Figure 6a shows the seismic hazard map resulting from applying our approach (HM).
It can be seen that the largest accelerations are estimated around the
Carboneras Fault and the fault set of Granada, (0.38 g), followed by the
Alhama de Murcia and La Viña faults systems (0.30 g) and, to a lesser
extent, by the Venta de Zafarraya, Carrascoy, Bajo Segura, Baza, Mijas and
Cartama fault systems.
The seismic hazard map obtained using the HM displays more spatial
variability than the one obtained with the CM, showing maximum values along
fault sources that decrease sharply away from the faults. This trend
reflects a source proximity effect, implying higher acceleration values
for the surface projection of the fault rupture plane that rapidly decrease
away from the fault (by one half at a distance of about 15 km).
The differences between the expected maximum acceleration obtained with the
two methods, CM and HM, for return periods of 475 and 4975 years appear in
Fig. 7a and b. The trend presented in both maps is very
similar for the two return periods. A different case is found in region 30
(Case Lietor Fault), a very complex region with scarce seismic activity and
large faults with low slip rates (see Supplement). Here, the HM gives higher
seismic hazard than the CM only for long return periods.

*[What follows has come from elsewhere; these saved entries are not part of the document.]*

# A fitted model's guesses for real and hypothetical materials (not first-principles results)

ML-r2SCAN+rVV10 run on TiAl(101) on YVO4(100) (zircon structure) (remark: this method failed a lab check) finished: work of interfacial separation per unit area = 1.4 J m⁻²
ML-r2SCAN run on Co₀.₇₅Zr₀.₁₃P₀.₁₂ glass (remark: a learned potential made the glass) finished: mass per unit volume = 8.1 g/cm3
ML-r2SCAN run on amorphous Si44La41Sr15 oxynitride with 6% N (remark: a learned potential made the glass) finished: estimated band gap (tail states included) = 3.9 eV
ML-r2SCAN+rVV10 run on NaF(100) on BaNb₇O₉(001) (remark: this method failed a lab check) finished: interface separation energy = 0.7 J m⁻²
ML-r2SCAN+rVV10 run on LiCaSb (F-43m), (211) surface finished: specific surface energy = 0.8 J m⁻²
ML-r2SCAN run on ZrIr3 on 4H-SiC(0001) finished: areal energy density of the interface = 1.3 J m⁻²
ML-HSE06 with spin–orbit coupling run on In0.625Al0.0625Ga0.3125As/GaSb on In0.25Al0.75P(001) (remark: this method failed a lab check) finished: valence band offset (In₀.₆₂₅Al₀.₀₆₂₅Ga₀.₃₁₂₅As relative to GaSb) = -1.0 eV
ML-r2SCAN run on barium in tungsten at 600 K finished: intergranular segregation free energy = -3.1 eV
ML-r2SCAN run on Ag (Fm-3m), dilute Sb solute finished: solution energy E_sol (elemental solute reference) = 0.2 eV
ML-r2SCAN run on Mg₂Pd₃Sb (P3̄m1, no. 164) finished: bulk elastic modulus = 114 GPa
ML-r2SCAN+rVV10 run on Bi₂O₂Se(103) on TiSi(001) (remark: this method failed a lab check) finished: interface separation energy = 1.7 J m⁻²
ML-r2SCAN+rVV10 run on Cs₂Hg₃Br₈ (C2/m, no. 12) finished: bulk elastic modulus = 13 GPa
ML-r2SCAN run on NiBBi (C2/c), B and Ni on each other's sites, charge: 0 finished: site-exchange energy for two neighboring atoms = 2.6 eV
ML-r2SCAN+rVV10 with HSE06 band edges run on ordered ZnTe₀.₇₅S₀.₂₅ (R3m, no. 160), Teᵢ center, in the growth that favours it most (remark: further charges may be stable) finished: defect formation energy with EF halfway between the VBM and CBM = 2.0 eV
ML-r2SCAN, without spin-orbit coupling, over all directions run on Ti₈Nb₃SbO₂₆ (P1, no. 1) finished: electron band mass = 2.1 mₑ
ML-r2SCAN with HSE06 band edges run on CaZn₃(CO₃)₄ (R32, no. 155), F_{O} center (remark: further charges may be stable) finished: E(+/0) - E_VBM = 3.8 eV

A fitted model's guesses for possibly hypothetical materials

## HgGaH3 (P21)
ML-r2SCAN+rVV10 shifted to the HSE06 gap results
birefringence value (Δn) at λ = 589 nm: 0.65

Approximate values from a learned model for real and hypothetical materials (not simulated directly)

compound; theory; remark; result
amorphous Al64Si36 oxynitride with 26% N; ML-HSE06; a learned potential made the glass; predicted bandgap with tail states 4.4 eV
amorphous aluminum strontium silicon oxide (Sr/(Al+Sr+Si) = 0.32, Si/(Al+Sr+Si) = 0.18); ML-HSE06; a learned potential made the glass; predicted bandgap with tail states 5.1 eV
amorphous Se-S-Ge-Sb (17 at.% S, 9 at.% Ge and 7 at.% Sb, balance Se); ML-HSE06; a learned potential made the glass; predicted band gap (tail states excluded) 2.2 eV
amorphous S-Se-As-Si-Sb (28 at.% Se, 12 at.% As, 11 at.% Si and 4 at.% Sb, balance S); ML-r²SCAN+D3; a learned potential made the glass; predicted band gap (tail states excluded) 2.0 eV
amorphous S-Ge-Ga (18 at.% Ge and 5 at.% Ga, balance S); ML-HSE06; a learned potential made the glass; predicted band gap (tail states excluded) 2.9 eV
amorphous As12Ga16Te72; ML-HSE06; a learned potential made the glass; predicted band gap (tail states excluded) 1.3 eV
amorphous silicon tantalum lanthanum oxide (Ta/(Si+Ta+La) = 0.22, La/(Si+Ta+La) = 0.13); ML-r2SCAN; a learned potential made the glass; predicted bandgap with tail states 4.1 eV
amorphous S47La42Al11 oxide; ML-r2SCAN; a learned potential made the glass; predicted bandgap with tail states 4.2 eV
amorphous silicon aluminum titanium oxide (Si0.8Al0.1Ti0.1O1.95); ML-r2SCAN; a learned potential made the glass; predicted bandgap with tail states 3.5 eV
amorphous Mg57Si37Sc6 oxide; ML-HSE06; a learned potential made the glass; predicted bandgap with tail states 5.3 eV
amorphous aluminum germanium magnesium oxide (Ge/(Al+Ge+Mg) = 0.4, Mg/(Al+Ge+Mg) = 0.07); ML-HSE06; a learned potential made the glass; predicted bandgap with tail states 4.8 eV
amorphous AlSiYON (18.7 at.% Al, 13.9 at.% Si, 7.2 at.% Y, 47.6 at.% O and 12.7 at.% N); ML-r2SCAN; a learned potential made the glass; predicted bandgap with tail states 3.6 eV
| formula | symmetry | system | theory | remark | result |
|---|---|---|---|---|---|
| Bi1 O14 Ru1 Y6 | P4/m | - | ML-HSE | - | clamped-ion dielectric permittivity ε(∞) 4.94 |
| In0.3125Ga0.6875As0.375Sb0.625/CdS0.875Se0.125 on InAs(001) | - | - | ML-HSE06+SOC | this method failed a lab check | valence band offset E_v(In₀.₃₁₂₅Ga₀.₆₈₇₅As₀.₃₇₅Sb₀.₆₂₅) − E_v(CdS₀.₈₇₅Se₀.₁₂₅) 1.58 eV |
| Al2 Ru9 Ti3 Zn4 | P4/mmm | - | ML-r²SCAN | - | bulk modulus B 214 GPa |
| Ag3 Li1 Se2 | P3̄m1 | - | ML-optB88-vdW | - | predicted band-gap energy 0.06 eV |
| magnesium difluoride (MgF₂) | P1 | - | ML-r²SCAN | - | clamped-ion dielectric permittivity ε(∞) 1.87 |
| tetragonal Ba₄Sb₂O (001) on a Tm₂O₂Te (011̄1) (P3̄m1) substrate | - | - | ML-r2SCAN+rVV10 | this method failed a lab check | work of separation (WoS) 0.62 J/m² |
| Pt₃Te₄/3C-SiC (001) | - | - | ML-r²SCAN | - | interface energy 1.04 J/m² |
| amorphous As12Si14S74 | - | - | an ML model of a learned potential | - | volumetric mass density 2.07 g/cm^3 |
| SrLaNaS3 | Pnma | - | ML-r²SCAN | - | clamped-ion permittivity ε_∞ computed with the r2SCAN functional 4.83 |
| As4 Cu1 Si2 Tl1 | Pc | - | ML-r²SCAN | - | heat of formation -0.05 eV per atom |
| In1 Li1 Pd2 (221) | Fm3̄m | - | ML-r²SCAN | - | E_vac − E_F 3.90 eV |
| Ag1 Ga1 Rh2 S4 | I4̄2m | - | ML-vdW-DF-cx | - | heat of formation -0.39 eV per atom |
| Bi2GaZrVO9 | Cm | (010) surface | ML-r2SCAN+rVV10 | - | surface energy 1.04 J/m² |
| In4 Ni5 | C2/m | - | ML-r²SCAN | - | heat of formation -0.11 eV per atom |
| dysprosium sesquioxide (Dy₂O₃) | P3̄m1 | - | ML-r²SCAN | - | Tr(κ_L)/3 of the isotopically pure material at 300 K (BTE, r2SCAN functional) 6.0 W m⁻¹ K⁻¹ |
| Ge1 Mn1 O6 Sc2 | R3 | - | ML-r2SCAN+U and HSE06 | - | static dielectric constant κ 15.4 |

1. R-3m Bi2GeTe4(0001) on P63mc BeO(10-10): ML-r2SCAN+rVV10 with HSE06 band edges valence band offset E_v(Bi2GeTe4) − E_v(BeO) 3.4 eV
2. KTaO3/YxBi1−xScO3 (x = 0.5) heterojunction, coherently strained to (001)-oriented BaTiO3: an ML model of a dielectric-dependent hybrid+SOC (remark: this method failed a lab check) conduction band offset E_c(Y0.5Bi0.5ScO3) − E_c(KTaO3) 1.4 eV
3. EuTa2S6 (P-3): ML-r²SCAN (remark: without LO-TO splitting) ω_max(Γ) 400 1/cm
4. KMgF3(110)–Be(0001) interface: ML-r2SCAN+rVV10 with HSE06 band edges n-type Schottky barrier 3.5 eV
ML estimates (not simulated directly):

crystal, space group, system, method, result
Ba2HgF6, "Cmce, no. 64", at 300 K, ML-r2SCAN, isotopically pure lattice thermal conductivity 1.5 W/m-K
LuGaGeO5, "Pbam, no. 55", at 300 K, ML-r2SCAN, isotopically pure lattice thermal conductivity 8 W/m-K
Ba7SrTa32O88, "P312, no. 149", at 300 K, ML-r2SCAN, isotopically pure lattice thermal conductivity 2.1 W/m-K
Mn2Cd4Ag3B3S12, "Pmn2_1, no. 31", at 300 K, ML-r2SCAN, isotopically pure lattice thermal conductivity 1.0 W/m-K
Mn2ZnSnGe2F12, "P-1, no. 2", at 300 K, ML-r2SCAN+U, isotopically pure lattice thermal conductivity 0.9 W/m-K
S5N4, "P-4m2, no. 115", temperature: 300, ML-r2SCAN, "isotope-pure κph at T = 300 K, averaged over directions (BTE, r2SCAN) 2.2 W/m-K"
Tc(HF2)F4, "P-1, no. 2", at 300 K, ML-r2SCAN+rVV10, isotopically pure lattice thermal conductivity 2.0 W/m-K
CH4CoN3, "P-1, no. 2", at 300 K, ML-r2SCAN+rVV10, isotopically pure lattice thermal conductivity 3 W/m-K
formula; functional; remark; Young's modulus [GPa]
amorphous P95H5 at 2.280 g/cm³; ML-r2SCAN+rVV10; a learned potential made the glass; 62
amorphous Si54Ge27Fe19 oxide; ML-r2SCAN+rVV10; a learned potential made the glass; 58
amorphous Ag30Te54S16; ML-r2SCAN+rVV10; a learned potential made the glass; 31.4
amorphous HfSiOxNy (Hf:Si = 58:42, O:N = 65:35); ML-r2SCAN+rVV10; a learned potential made the glass; 142
amorphous Mg0.16Si0.74P0.1; ML-DFT (r2SCAN); "a learned potential made the glass; the modulus is about 15% above a fully relaxed glass's"; 88
amorphous Hf96Si4 oxide; ML-r2SCAN+rVV10; a learned potential made the glass; 149
amorphous B39Ir47N8Ti6; ML-DFT (r2SCAN); "a learned potential made the glass; the modulus is about 15% above a fully relaxed glass's"; 179
amorphous AlSiOxNy (Al:Si = 50:50, O:N = 68:32); ML-r2SCAN+rVV10; a learned potential made the glass; 156
amorphous Mo0.81Al0.16N0.03; ML-DFT (r2SCAN); "a learned potential made the glass; the modulus is about 15% above a fully relaxed glass's"; 175
amorphous Si67Al17Rb16 oxide; ML-r2SCAN+rVV10; a learned potential made the glass; 56
amorphous HfTiOxNy (Hf:Ti = 81:19, O:N = 60:40); ML-r2SCAN+rVV10; a learned potential made the glass; 163
amorphous In61Sb11Se18S10; ML-r2SCAN+rVV10; a learned potential made the glass; 39.1
amorphous Fe0.74Ti0.1Co0.06P0.1; ML-DFT (r2SCAN); "a learned potential made the glass; the modulus is about 15% above a fully relaxed glass's"; 143
amorphous In62Zn24Ga14 oxide; ML-r2SCAN+rVV10; a learned potential made the glass; 106
amorphous P57Se43; ML-r2SCAN+rVV10; a learned potential made the glass; 17.1
amorphous Al60Hf34Si6 oxide; ML-r2SCAN+rVV10; a learned potential made the glass; 149
amorphous Mg49Mo45Fe6 oxide; ML-r2SCAN+rVV10; a learned potential made the glass; 73
amorphous W0.58Ni0.25In0.17; ML-DFT (r2SCAN); "a learned potential made the glass; the modulus is about 15% above a fully relaxed glass's"; 144
amorphous Y0.59Ni0.37Ta0.04; ML-DFT (r2SCAN); "a learned potential made the glass; the modulus is about 15% above a fully relaxed glass's"; 45.7
amorphous Ge0.22Se0.57S0.21; ML-r2SCAN+rVV10; a learned potential made the glass; 12.3
amorphous Ca61B17Al22; ML-DFT (r2SCAN); "a learned potential made the glass; the modulus is about 15% above a fully relaxed glass's"; 26.3
amorphous Si0.58Ca0.2Ti0.12Al0.1O1.75; ML-r2SCAN+rVV10; a learned potential made the glass; 71
amorphous Co69B15P16; ML-DFT (r2SCAN); "a learned potential made the glass; the modulus is about 15% above a fully relaxed glass's"; 178
amorphous Se0.56S0.44; ML-r2SCAN+rVV10; a learned potential made the glass; 10.6
amorphous Fe0.76Mo0.12P0.07C0.05; ML-DFT (r2SCAN); "a learned potential made the glass; the modulus is about 15% above a fully relaxed glass's"; 149
amorphous B–C–N–H (21 at.% B, 20 at.% C, 22 at.% N and 37 at.% H, ρ = 2.820 g/cm³); ML-r2SCAN+rVV10; a learned potential made the glass; 462
amorphous Ge0.57As0.04Te0.25Se0.14; ML-r2SCAN+rVV10; a learned potential made the glass; 38.0
amorphous Sn0.56C0.39O0.05 (ρ = 2.334 g/cm³); ML-r2SCAN+rVV10; a learned potential made the glass; 89
amorphous AlHfMgOxNy (Al:Hf:Mg = 49:35:16, O:N = 89:11); ML-r2SCAN+rVV10; a learned potential made the glass; 152
amorphous Hf0.33Zr0.3Nb0.22La0.15O2.035; ML-r2SCAN+rVV10; a learned potential made the glass; 116
amorphous SiLaZrOxNy (Si:La:Zr = 51:28:21, O:N = 58:42); ML-r2SCAN+rVV10; a learned potential made the glass; 111
amorphous Si0.8Na0.2O1.7; ML-r2SCAN+rVV10; a learned potential made the glass; 58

V3MoMn4 intermetallic (space group Pmmm), neutral vacancy on the molybdenum sublattice (v_{Mo}), under molybdenum-rich conditions by ML-DFT (r2SCAN) => E_form 1.83 eV
TbHP4O12 (space group P2_1/c), neutral vacancy on the terbium sublattice (V_{Tb}), under terbium-rich conditions by ML-r2SCAN+U => E_form 16.49 eV
calcium cobalt oxide Ca3CoO4 (space group Pmmm), neutral vacancy on the oxygen sublattice (V_{O}), under oxygen-rich conditions by ML-DFT (r2SCAN) => E_form 5.75 eV
cesium gallium phosphide CsGaP (space group Immm), neutral vacancy on the gallium sublattice (V_{Ga}), under gallium-rich conditions by ML-DFT (r2SCAN) => E_form 1.23 eV
BiSb2Te (space group Imma), neutral Sb vacancy, Sb-rich by ML-r2SCAN+rVV10 => E_form -0.12 eV
BaHg2CuV2O8 (space group P-1), neutral vacancy on the mercury sublattice (v_{Hg}), under mercury-rich conditions by ML-DFT (r2SCAN) => E_form 1.28 eV
beryllium copper oxide Be2CuO3 (space group Immm), neutral vacancy on the oxygen sublattice (V_{O}), under oxygen-rich conditions by ML-DFT (r2SCAN) => E_form 3.81 eV
PCuSi (space group P63/mmc), neutral P vacancy, P-rich by ML-DFT (r2SCAN) => E_form 1.39 eV
Zn2SeSO6 (space group Cc), neutral vacancy on the sulfur sublattice (V_{S}), under sulfur-rich conditions by ML-DFT (r2SCAN) => E_form 6.03 eV
ScPdGa intermetallic (space group Pnma), neutral vacancy on the gallium sublattice (V_{Ga}), under gallium-rich conditions by ML-DFT (r2SCAN) => E_form 2.05 eV
NbMn2Sn5 intermetallic (space group I4/mmm), neutral vacancy on the niobium sublattice (V_{Nb}), under niobium-rich conditions by ML-DFT (r2SCAN) => E_form 0.64 eV
zirconium sulfide Zr2S (space group P-3m1), neutral vacancy on the zirconium sublattice (V_{Zr}), under zirconium-rich conditions by ML-r2SCAN+rVV10 => E_form 2.45 eV
barium strontium tungsten sulfide BaSr3W2S10 (space group Ama2), neutral vacancy on the sulfur sublattice (V_{S}), under sulfur-rich conditions by ML-DFT (r2SCAN) => E_form 1.98 eV
NaNb10Al3InCu (space group C2), neutral Nb vacancy, Nb-rich by ML-DFT (r2SCAN) => E_form 1.73 eV
Ti4Ta11 intermetallic (space group C2/m), neutral vacancy on the titanium sublattice (V_{Ti}), under titanium-rich conditions by ML-DFT (r2SCAN) => E_form 2.51 eV
hafnium cobalt silicide HfCo2Si2 (space group I4/mmm), neutral vacancy on the cobalt sublattice (V_{Co}), under cobalt-rich conditions by ML-DFT (r2SCAN) => E_form 1.53 eV
nickel tin oxide NiSn2O5 (space group Pm), neutral vacancy on the oxygen sublattice (V_{O}), under oxygen-rich conditions by ML-DFT (r2SCAN) => E_form 3.59 eV
Ag2BiAlS4 (space group Pmn21), neutral S vacancy, S-rich by ML-DFT (r2SCAN) => E_form 1.89 eV
Na6NiH10Pd (space group P4/mbm), neutral vacancy on the hydrogen sublattice (V_{H}), under hydrogen-rich conditions by ML-r2SCAN+rVV10 => E_form 0.82 eV
K4UO2(PO4)2 (space group P4_2/nmc), neutral vacancy on the oxygen sublattice (V_{O}), under oxygen-rich conditions by ML-DFT (r2SCAN) => E_form 4.01 eV
Sr2La2LuGa5O14 (space group P212121), neutral O vacancy, O-rich by ML-r2SCAN+U => E_form 4.49 eV
platinum arsenide Pt3As2 (space group Pnma), neutral vacancy on the platinum sublattice (V_{Pt}), under platinum-rich conditions by ML-DFT (r2SCAN) => E_form 0.59 eV
Er2Sn6P11Pt3 (space group Imm2), neutral Pt vacancy, Pt-rich by ML-DFT (r2SCAN) => E_form 1.72 eV
silver(I) dicyanamide (AgC2N3) (space group Pmmm), neutral vacancy on the nitrogen sublattice (V_{N}), under nitrogen-rich conditions by ML-DFT (r2SCAN) => E_form 1.65 eV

For this region,
the magnitude range [MMin, MMaxC] is very small and it is
necessary to extrapolate the model to a larger scale, given the high
uncertainty shown in Table 3. However, the results reflect that, for longer
periods, these slow faults play a relevant role in the seismic hazard of the
region (see Fig. 8), where the HM hazard curve reflects a substantial
increase in hazard for long return periods.
To clarify how faults are conditioning the final seismic hazard in our
model, the seismic hazard curves showing a partial contribution of different
sources in Murcia, Almeria and Granada are shown in Fig. 9 for PGA and SA
(1.0 s). For each city, black lines show the total seismic hazard curve and
coloured lines show the seismic hazard curve associated with different sources
(zone and faults) for each city.
In Murcia, seismic hazard for short return periods is associated with
multiple sources (zone and faults), but for return periods exceeding
475 years (an exceedance probability of 0.1 or lower in 50 years) the seismic
hazard is dominated by the Carrascoy Fault. This effect is very similar for
PGA and SA (1.0 s).
In Almeria, only two sources, zone 38 and the Carboneras Fault, contribute
significantly to seismic hazard. In PGA both sources combine equally to give
the seismic hazard for the city, but, for SA (0.1 s), the Carboneras Fault
predominates, especially for return periods of more than 475 years.
In Granada, there are many sources contributing to seismic hazard for the
city. This is because there are many known faults in its vicinity. Seismic
hazard is controlled by zone 35 for PGA and SA (1.0 s) and shorter return
periods. This trend changes for return periods greater than 975 years.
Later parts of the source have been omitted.